I left on this trip to one of the oldest recorded civilizations with the realization that I would be traveling during the final days leading up to Easter. As a new Lent observer, this kind of disappointed me at first! I wanted to be home with my family and friends, preparing our hearts and minds and home together for the greatest of our Christian Holy-days. But the more I thought about it the more I realized this could be a unique way to enjoy the preparation for Easter. The historical place we will be, the unique stillness I will experience, the precious time to read and think and pray, these are gifts sacred to a mother and not to be treated lightly or wasted with the weight of guilt.

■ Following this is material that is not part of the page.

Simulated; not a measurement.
{"formula": "ScPt2Ga2", "space_group": "P2_1/m", "property": "relaxed structure and formation energy", "method": {"name": "r²SCAN", "program": "our DFT code", "known_error": "On alloys and other crystals with few anions or none in our tests, it missed measured formation enthalpies by 0.05 eV per atom and volumes by 1.5% on average. Its competing phases and elements may have used any of our builds. Put on one zero, their energies agreed within 0.13 meV per atom in nine of ten, but about one magnetic run in fifty ended in another state."}, "notes": ["A learned potential took the relaxation's first steps, and DFT finished it. No distortion of lower symmetry was looked for, except any that an order of spins or orbitals brings, so the crystal may be unstable against one.", "The values with spin–orbit coupling rest on a further run, with no atom moved. All the others leave it out. In our tests on six compounds, our DFT code and VASP differed by 0.01 eV per atom on average in the coupling's effect on the formation energy.", "The hull is built from a list of measured and predicted phases of these elements, in the same method. Most of those were relaxed by a learned potential and then loosely by DFT, which in a few left the potential's cell as it was.", "In our tests the cohesive energies of 22 transition metals missed by 0.4 eV per atom on average, and a compound carries its elements' errors in proportion.", "The states at the Fermi level are averaged over about 0.1 eV.", "A label such as Pt1 counts that element's sites, in the structure's order.", "The formation energy is relative to hcp Sc (ferromagnetic in r²SCAN, unlike the real metal; the moments lower that metal by about 40 meV per Sc atom), fcc Pt and α-Ga.", "Our list of phases has no other structure of this formula, so none was compared."], "structure": {"cell": {"a": 4.887, "b": 4.416, "c": 8.293, "beta": 103.57}, "sites": [["Sc", "2e", 0.1372, 0.25, 0.2805], ["Pt", "2e", 0.1106, 0.25, 0.9098], ["Pt", "2e", 0.6789, 0.25, 0.5032], ["Ga", "2e", 0.2322, 0.25, 0.6348], ["Ga", "2e", 0.6335, 0.25, 0.9585]], "relaxed_in": "r²SCAN", "before_relaxation": {"source": "a calculated one from the Alexandria database", "space_group": "P2_1/m", "cell": {"a": 4.941, "b": 4.472, "c": 8.303, "beta": 104.12}, "sites": [["Sc", "2e", 0.1385, 0.25, 0.2797], ["Pt", "2e", 0.1106, 0.25, 0.9108], ["Pt", "2e", 0.682, 0.25, 0.5084], ["Ga", "2e", 0.2336, 0.25, 0.6341], ["Ga", "2e", 0.6325, 0.25, 0.9558]]}}, "values": {"formation_energy_eV_per_atom": -0.944, "energy_above_hull_meV_per_atom": 80, "cohesive_energy_eV_per_atom": 5.16, "band_gap_eV": 0.0, "states_at_fermi_level_per_eV_per_atom": 0.32, "unenhanced_sommerfeld_coefficient_mJ_per_K2_per_mol_of_atoms": 0.75, "density_g_per_cm3": 10.97, "volume_Å3_per_atom": 17.4, "magnetic_order": "none", "formation_energy_with_spin_orbit_eV_per_atom": -0.925, "band_gap_with_spin_orbit_eV": 0.0, "states_at_fermi_level_with_spin_orbit_per_eV_per_atom": 0.31, "dimensions_of_bonding": 3, "is_polar": false, "nearest_neighbours_Å": {"Pt–Ga": 2.46, "Sc–Pt": 2.82}, "neighbours": {"Sc": "7 Pt at 2.82 to 3.22 Å and 6 Ga at 2.87 to 3.33 Å", "Pt1": "5 Ga (1 at 2.46, 2 at 2.49 and 2 at 2.64 Å), 3 Sc (2 at 2.82 and 1 at 3.05 Å) and 2 Pt at 3.01 Å", "Pt2": "4 Ga (2 at 2.57, 1 at 2.66 and 1 at 2.67 Å), 2 Pt at 2.81 Å and 4 Sc (3 at 2.85 and 1 at 3.22 Å)", "Ga1": "5 Pt at 2.49 to 2.67 Å, 3 Sc (1 at 2.87 and 2 at 3.04 Å) and 1 Ga at 2.93 Å", "Ga2": "4 Pt (1 at 2.46, 1 at 2.49 and 2 at 2.64 Å), 3 Ga (2 at 2.73 and 1 at 2.93 Å) and 3 Sc (1 at 3.18 and 2 at 3.33 Å)"}, "lowest_mixture_of_other_formulas": [{"formula": "Sc4Pt7Ga6", "space_group": "Im-3m", "share_of_atoms": 0.85, "formation_energy_eV_per_atom": -1.093, "structure_is_from": "Alexandria"}, {"formula": "PtGa2", "space_group": "Fm-3m", "share_of_atoms": 0.15, "formation_energy_eV_per_atom": -0.63, "structure_is_from": "the Materials Project"}], "energy_above_that_mixture_meV_per_atom": 80}, "notes_on_the_results": {"notes": ["No lower state came from starting with parallel or opposed spins."]}, "run_times": {"relaxation_and_ground_state": ["The learned potential PET-MAD, first guess at the structure, which DFT may not use (10 atoms): 10 s on 4 vCPUs (AMD EPYC).", "Our DFT code, r²SCAN single point, 3 runs (10 atoms): from 8 s (60 k-points, spin-polarised) to 13 s (192 k-points, light settings) on 4 vCPUs (AMD EPYC), summing to 33 s.", "Our DFT code, r²SCAN single point, 9 runs: from 7 s (10 atoms, 196 k-points, spin-polarised, light settings) to 23 s (20 atoms, 96 k-points, spin-polarised, light settings) on 16 vCPUs (AMD EPYC), summing to 2.2 min.", "Our DFT code, r²SCAN relaxation (10 atoms, 240 k-points, 8 steps): 21 s on 16 vCPUs (AMD EPYC).", "Our DFT code, r²SCAN single point with band energies (10 atoms, 270 k-points, bands at 372 k-points): 12 s on 16 vCPUs (AMD EPYC).", "Our DFT code, r²SCAN single point with density of states (10 atoms, 120 k-points, 960-point k-mesh for the density of states): 14 s on 16 vCPUs (AMD EPYC).", "Our DFT code, r²SCAN+SOC single point with density of states (10 atoms, 120 k-points, 960-point k-mesh for the density of states): 45 s on 16 vCPUs (AMD EPYC).", "Together these used 63 vCPU-minutes."]}}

So this morning I sit watching man-made birds and God-made man and read and think through the Stations of the Cross. It's a simple, prayerful exercise, thinking through the progression of Jesus' journey from the time he is condemned to die by Pilate until he is laid in the tomb (oh the anticipation for the final Triumphant Morning!) It's impossible to sit in an international terminal and watch its crowds of people, reading about the act of the Incarnated God giving himself in death to redeem the world, and not think through it's implications for the span of all these varied lives.
It brings questions, and sorrow-- for the fallenness of these precious creatures is evident everywhere: the businessman who berates the stewardess for her misunderstanding, the anger and frustration from the customer who is hindered by language, the harried sharpness of the mother whose child will not listen, the child who refuses to go any way but his own. There are days when I look around and can see the beauty that is still present too, the wonder that still remains of all the glory of God's original intent in creation, but today his need to die looms large on this concrete horizon.
The way of the cross is not all doom and despair. I sit here rejoicing, knowing the sweetness of forgiveness, of freedom, of hope, of joy because of the Way that Jesus took. But the journey to that sweetness begins at the cross. And wherever you are, whatever you see, you can look at him There, high and lifted up, and find that He is the Way.
On a lighter note, but one that is highly important to me, I had a Quizno's sub last night! Turkey and swiss cheese on a rosemary crusted bun. Sheer delight.